Sun. Dec 4th, 2022

On Wednesday, Bosnia and Herzegovina inaugurated the members of its new three-member presidency, which for the first time in more than a decade is dominated by non-ethnonationalist leaders.

It also marks the first time a woman has been elected to a leading position in the country.

The three officials, elected as representatives of the three main ethnic groups in Bosnia — Bosniaks, Serbs and Croats — were sworn in at the Presidency building in Sarajevo in front of dozens of ambassadors and politicians.

The politicians who were inaugurated on Wednesday were elected in the general election on October 2, and each won a four-year term.

The three of them are Denis Bećirović, a Bosniak, and Željko Komšić, a Bosnian Croat, from the multi-ethnic center-left political parties SDP and DF, and Željka Cvijanović from the Bosnian Serb ethno-nationalist party SNSD.

In her inaugural speech, Cvijanović said that she “enters this position with good intentions and the hope that we will work for the benefit of both entities and all citizens”, regardless of their nationality.

Bećirović — another newcomer to the role along with Cvijanović — promised to focus on fighting poverty and the country’s massive brain drain.
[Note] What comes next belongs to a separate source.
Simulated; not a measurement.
{"material": "Fd-3m LuRh₂(111) on Fd-3m HfMo₂(111)", "family": "joints between two conductors", "design": {"substrate": "HfMo2", "film": "LuRh2", "fit": 1}, "method": "One abrupt interface between two stoichiometric slabs in vacuum, at 0 K, with the film strained to the substrate. Indices are on the axes of each space group's standard setting. Each crystal was relaxed beforehand in r²SCAN+rVV10 in VASP. The learned potential PET-MAD ranked its faces and endings, and with D3 chose the arrangement, and but for magnetic metals and some other magnets set the film's thinning and inner displacements and each slab's far face, which DFT holds as they are. r²SCAN+rVV10 in our DFT code (PAW, 480 eV, dipole correction) relaxed up to 6 Å on each side of the interface, and the same atoms of each slab alone, for up to three pairs of endings. The values are those of the pair with the highest work of separation less the cost of its two cuts, which is the potential's less what the bare slabs gain in DFT.", "check_against_measurements": {"summary": "The works were compared with published values for 30 pairs. The 6 pairs of solid elements, whose values rest on estimated surface energies, were 0.27 J/m² off (root mean square), but the 24 of a metal on a carbide, nitride or boride, mostly measured as liquid drops and then raised by 28% (the median by which the solid metals' calculated surface energies exceed their liquids' measured surface tensions), were 1.3 J/m² too high on average, and their differences hardly beat predicting none (1.15 against 1.26 J/m²). The work functions of 41 faces, nearly all of elements, were 0.31 eV off, and 0.11 eV too low on average. Works between other compounds, and the distance, are unchecked. About a fifth of the library was added after this comparison: most of its magnets, ordered alloys and semimetals, every crystal of over 24 atoms, and those with Pr, Nd or a noble gas.", "properties": {"work of separation": {"bar": "missed, with an error in a change of 1.18 J/m², against a bar of 0.45 and 1.44 for predicting no change", "least_change_taken_as_resolved": "1.45 J/m²"}, "contact potential": {"bar": "missed, with an error in a change of 0.41 eV, against a bar of 0.30 and 0.82 for predicting no change", "least_change_taken_as_resolved": "0.45 eV"}}}, "known_limit": "Where our DFT code holds a lanthanide's 4f shell in the core, it uses pslibrary's PAW files with an added f projector. That projector was set by agreement with VASP, so a repeat in VASP isn't wholly independent.", "warnings": ["The 4f electrons of Lu are held in the core, as for a trivalent atom, by pslibrary's PAW files with an added f projector that was set by agreement with VASP.", "Nothing tests how far the two crystals would react in time, or whether this interface could be grown. Other faces, endings or oxygen contents can give very different values."], "substrate": {"formula": "HfMo2", "space_group": "Fd-3m", "lattice_lengths_A": [7.535, 7.535, 7.535], "face": "(111)", "cells_in_the_ending": 1, "outer_planes_before_relaxing": "Hf, Mo at 0.5 Å, Hf at 1.1 Å, Mo₃ at 2.7 Å", "on_the_relaxed_bare_face": "each element's outermost atom lies at a depth of 0.0 Å for Hf and 0.5 Å for Mo", "bare_work_function_eV": 3.71}, "film": {"formula": "LuRh2", "space_group": "Fd-3m", "lattice_lengths_A": [7.389, 7.389, 7.389], "face": "(111)", "cells_in_the_ending": 1, "outer_planes_before_relaxing": "Rh₃, Lu at 1.6 Å, Rh at 2.1 Å, Lu at 2.7 Å", "on_the_relaxed_bare_face": "each element's outermost atom lies at a depth of 0.0 Å for Rh and 1.1 Å for Lu", "note": "The lattice lengths are the unstrained crystal's, and the bare levels the strained film's.", "bare_work_function_eV": 5.22}, "fit": "1 cell of LuRh₂(111) on 1 of HfMo₂(111), with [1-10] along [10-1], in 24.6 Å² and 36 atoms; the film is strained by +2.0% and +2.0% in the plane and −1.3% along its normal", "values": {"work_of_separation_J_per_m2": 5.81, "shortest_distance_across_A": 2.55, "contact_potential_eV": 1.51}, "standard_errors": {}, "definitions": {"work_of_separation_J_per_m2": "The energy to part the interface into two relaxed slabs, with the film still strained.", "shortest_distance_across_A": "The shortest distance between an atom of the substrate and one of the film.", "contact_potential_eV": "The film's work function less the substrate's, on the bare faces that join."}, "search": ["the learned potential PET-MAD, with D3's dispersion, relaxed 126 placings of 9 pairs of endings, and has a work of separation of 6.13 J/m² for this one", "HfMo₂ ends, before relaxing and in one cell of its face, in Hf, Mo at 0.5 Å, Hf at 1.1 Å, Mo₃ at 2.7 Å", "LuRh₂ ends, before relaxing and in one cell of its face, in Rh₃, Lu at 1.6 Å, Rh at 2.1 Å, Lu at 2.7 Å"], "other_endings": ["in the same DFT with HfMo₂ ending in Mo₃, Hf at 1.6 Å, Mo at 2.2 Å, Hf at 2.7 Å, which ranks 0.61 J/m² behind: contact potential +0.48 eV and work of separation 5.17 J/m², with a bare work function of 4.75 eV for HfMo₂ and Rh–Mo nearest across (its joined cell's furthest atom, of Rh, moved 1.25 Å; less sure, for a rearranged joined cell)", "in the same DFT with HfMo₂ ending in Mo₃, Hf at 1.6 Å, Mo at 2.2 Å, Hf at 2.7 Å and LuRh₂ ending in Lu, Rh at 0.5 Å, Lu at 1.1 Å, Rh₃ at 2.7 Å, which ranks 0.63 J/m² behind: contact potential −0.91 eV and work of separation 5.15 J/m², with a bare work function of 4.75 eV for HfMo₂, a bare work function of 3.84 eV for LuRh₂ and Rh–Mo nearest across (its joined cell's furthest atom, of Lu, moved 0.15 Å)"], "bonding": "shortest distance across 2.55 Å (Rh–Mo, the film's atom first); contacts within 1.17 times their covalent radii and 0.7 Å of both atoms' shortest: Rh–Mo 12.2 per nm² at 2.55 Å, Rh–Hf 36.6 per nm² at 2.94–3.04 Å, Lu–Hf 4.1 per nm² at 3.12 Å", "structure": {"cell_A": [[5.328, 0.0, 0.0], [-2.664, 4.614, 0.0], [0.0, 0.0, 38.4]], "symbols": "Mo Mo Mo Hf Mo Hf Mo Mo Mo Hf Mo Hf Mo Mo Mo Hf Mo Hf Lu Rh Lu Rh Rh Rh Lu Rh Lu Rh Rh Rh Lu Rh Lu Rh Rh Rh", "substrate_atoms": 18, "positions_from_the_learned_potential_A": [[4.04, 0.74, 7.44], [1.29, 0.74, 7.44], [2.66, 3.13, 7.45], [-0.0, 3.08, 8.92], [2.66, 1.54, 9.5], [5.33, 0.0, 10.04], [1.33, 2.31, 11.64], [-1.33, 2.31, 11.64], [-0.0, 4.61, 11.63], [-0.0, 0.0, 13.25], [-0.0, 3.07, 13.81], [2.66, 1.54, 14.33], [-1.32, 3.83, 15.96], [1.32, 3.84, 15.96], [-0.0, 1.54, 15.96], [2.67, 1.54, 17.58], [2.66, 4.61, 18.05], [0.0, 3.07, 18.65], [-0.0, 3.08, 30.96], [2.66, 1.54, 30.71], [-2.66, 4.61, 29.91], [3.98, 2.3, 28.55], [2.66, 0.02, 28.55], [1.35, 2.3, 28.55], [0.0, 0.01, 26.83], [0.0, 3.08, 26.45], [2.67, 1.55, 25.91], [1.31, 3.87, 24.3], [0.01, 1.55, 24.3], [-1.34, 3.84, 24.31], [2.66, 1.54, 22.74], [2.66, 4.61, 22.19], [0.0, 3.08, 21.77], [1.36, 0.78, 20.07], [2.65, 3.04, 20.06], [3.97, 0.79, 20.06]], "relaxed_positions_A": [[4.04, 0.74, 7.44], [1.29, 0.74, 7.44], [2.66, 3.13, 7.45], [-0.0, 3.08, 8.92], [2.66, 1.54, 9.5], [5.33, 0.0, 10.04], [1.33, 2.31, 11.64], [-1.33, 2.31, 11.64], [-0.0, 4.61, 11.63], [0.0, 0.0, 13.25], [0.0, 3.07, 13.82], [2.66, 1.54, 14.35], [-1.33, 3.84, 15.97], [1.33, 3.84, 15.98], [-0.0, 1.54, 15.98], [2.67, 1.54, 17.6], [2.66, 4.61, 18.11], [0.0, 3.07, 18.66], [0.01, 3.07, 30.97], [2.67, 1.53, 30.73], [-2.65, 4.6, 29.92], [3.99, 2.29, 28.56], [2.67, 0.01, 28.56], [1.36, 2.29, 28.56], [0.01, -0.01, 26.84], [0.01, 3.07, 26.46], [2.68, 1.53, 25.92], [1.32, 3.85, 24.33], [0.0, 1.55, 24.33], [-1.33, 3.84, 24.34], [2.66, 1.54, 22.75], [2.66, 4.62, 22.24], [-0.0, 3.08, 21.78], [1.36, 0.78, 20.12], [2.66, 3.05, 20.12], [3.97, 0.79, 20.12]], "largest_force_eV_per_A": 0.031}, "run_times": ["structure search with the learned potential PET-MAD and D3 (36 atoms): 157 s on 16 vCPUs (AMD EPYC).", "r²SCAN+rVV10 relaxation of a slab in our DFT code, 5 runs (18 to 36 atoms): 53 to 214 s each on 16 vCPUs (AMD EPYC, Intel Xeon).", "r²SCAN+rVV10 single point of a slab in our DFT code, 5 runs (18 to 36 atoms): 44 to 239 s each on 16 vCPUs (AMD EPYC).", "r²SCAN+rVV10 relaxation of a slab in our DFT code, 2 runs (18 atoms): 31 to 86 s each on 16 vCPUs (AMD EPYC, Intel Xeon).", "r²SCAN+rVV10 single point of a slab in our DFT code, 2 runs (18 atoms): 25 to 27 s each on 16 vCPUs (AMD EPYC)."]}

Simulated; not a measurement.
{"molecule": "TiCp(OH)3", "what": "The cross section and rate for the ionisation of (cyclopentadienyl)trihydroxotitanium by electrons, with its polarisability, in the gas", "formula": "C5H8O3Ti", "ligands": {"Cp": "cyclopentadienyl", "OH": "hydroxo"}, "about": "Each species is calculated as one molecule in vacuum, in its lowest form found. Molecules are chosen to fill series, and some have never been made.", "series": ["The ions of MCp(OH)3, in the gas", "The ions of Ti(OH)3X, in the gas", "The ions of TiCpX3, in the gas", "The ions of TiCp(OH)ₙ, in the gas"], "method": {"structure": "The lowest form found of the neutral, a singlet, from starts that the learned potential OrbMol-v2 proposed. It was relaxed in ωB97X-D3(BJ), in PySCF.", "cross_section": "The binary-encounter-Bethe (BEB) model of Kim and Rudd (Phys. Rev. A 50, 3954), a formula with no fitted constant, on the binding and kinetic energies of Hartree–Fock orbitals from PySCF 2.15.1. Those are in def2-TZVP. The highest level is moved to ωB97M-V's vertical ionisation energy, and the others keep Hartree–Fock's, which are often too deep. The rates depend strongly on those levels, so they're rougher than the peak. It's the total over all the ions that a collision gives, but leaves out excitation followed by autoionisation. Atoms beyond Ne have that basis uncontracted, and SBKJC core potentials, after Huo and Kim (Chem. Phys. Lett. 319, 576). Ionisation from those cores is left out. With a transition metal, Hartree–Fock can settle in another electronic state than DFT's, which wasn't tested for here. Where a repeat of such a molecule found another state, the peak moved by up to 14%.", "dipole_and_polarisability": "ωB97M-V without its VV10 term, in PySCF, with all electrons in x2c-TZVPPall and diffuse functions. The polarisability is the electronic part alone, from the dipole in small static fields."}, "checks_against_measurements": ["On 1 measured peak cross section of a transition metal's compound, BEB is off by 0.30 Å² (2.0%), but that is too few to judge.", "The rates, and the cross sections away from the peak, aren't checked.", "On 16 measured polarisabilities (of hydrides, halides, three metallocenes and OsO4), ωB97M-V is off by a mean of 0.31 Å³ (3.6%), which passes the limit of 6% that was set beforehand, as do its trends. It had no case like this one, so this counts as unchecked."], "vertical_ionisation_energy_eV": {"ωB97M-V": 9.14, "PBE0-D3(BJ)": 9.01, "r²SCAN-D4": 8.83, "B2GP-PLYP-D3(BJ)": 9.14}, "Hartree–Fock_orbitals_[binding_eV,kinetic_eV,electrons]": [[9.6, 35.8, 2, "moved to the ionisation energy"], [9.7, 35.4, 2], [12.3, 61.1, 2], [13.3, 58.8, 4], [13.9, 57.8, 6], [14.9, 36.9, 4], [15.5, 33.7, 6], [17.3, 51.2, 2], [18.0, 55.2, 4], [19.8, 26.3, 2], [20.7, 35.9, 4], [26.8, 41.5, 4], [32.6, 39.3, 2], [34.7, 74.6, 6], [52.7, 66.1, 6], [83.0, 37.7, 2], [306.2, 435.9, 10], [558.5, 794.4, 6]], "BEB_cross_section_Å²": {"10 eV": 0.175, "12 eV": 0.767, "15 eV": 2.01, "20 eV": 5.52, "30 eV": 11.3, "50 eV": 16.6, "70 eV": 18.2, "100 eV": 18.2, "200 eV": 15.2, "500 eV": 9.23, "1000 eV": 5.69}, "its_peak": {"eV": 84, "Å²": 18.4}, "BEB_rate_coefficient_for_Maxwellian_electrons_m³_per_s": {"kT = 2 eV": {"value": 4.1e-16, "with_the_methods'_highest_and_lowest_ionisation_energies": [4.1e-16, 4.5e-16]}, "kT = 3 eV": {"value": 3.1e-15, "with_the_methods'_highest_and_lowest_ionisation_energies": [3.1e-15, 3.3e-15]}, "kT = 5 eV": {"value": 2.1e-14, "with_the_methods'_highest_and_lowest_ionisation_energies": [2.1e-14, 2.1e-14]}, "kT = 10 eV": {"value": 1.1e-13, "with_the_methods'_highest_and_lowest_ionisation_energies": [1.1e-13, 1.2e-13]}}, "in_ωB97M-V": {"dipole_moment_D": 2.07, "mean_polarisability_Å³": 14.8}, "atoms_in_ωB97X-D3(BJ)_Å": "Ti 0.000 0.000 0.000; C 0.951 1.914 -1.009; C -0.160 2.353 -0.251; C -1.326 1.780 -0.809; C -0.938 1.001 -1.932; C 0.467 1.083 -2.054; H 1.995 2.146 -0.801; H -0.115 2.950 0.658; H -2.339 1.894 -0.423; H -1.598 0.405 -2.562; H 1.073 0.561 -2.795; O 1.459 -1.043 -0.268; H 2.318 -0.879 -0.661; O 0.115 0.518 1.765; H 0.218 -0.225 2.373; O -1.344 -1.217 -0.037; H -2.273 -1.158 -0.270", "run_times": ["ωB97X-D3(BJ) relaxations of a neutral species, with its vibrations, and its single points in four functionals and with spin–orbit coupling, and its ions at that structure, its Hartree–Fock orbitals and its dipole in small fields, in PySCF (17 atoms): 1,207 s on 8 vCPUs (Intel Xeon)."]}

Both issues have plagued Bosnia for decades.

Komšić, now in his second consecutive term and fourth overall as a member of the Presidency, indicated that NATO membership would be his “first priority”, adding that the country’s path to the EU could take a backseat after the government’s failure to implemented a number of key reforms over the years.

Bosnia has been a potential member of NATO and the EU for many years, and accession to both was delayed due to internal disagreements and political blockades.

The Presidency is part of the complex administration established by the Dayton Peace Accords, which ended the war in Bosnia from 1992 to 1995 by creating Bosniak-Croat and Serb-majority administrative units, or entities, merged into state-level umbrella institutions.

The office has few powers, but it can set the tone of the country’s general policy, especially in foreign relations.

Its three members make decisions by consensus, and one member serves as chairman, rotating in this position every eight months.

The attempt by nationalists to divide Bosnia along ethnic lines was at the heart of a war that left around 100,000 dead and millions more refugees, displaced and homeless.

Ethnic divisions are commonly used to drive a political wedge between the three main ethnic groups despite Western reconciliation efforts, with recent crises seen as the worst since the end of the war in 1995.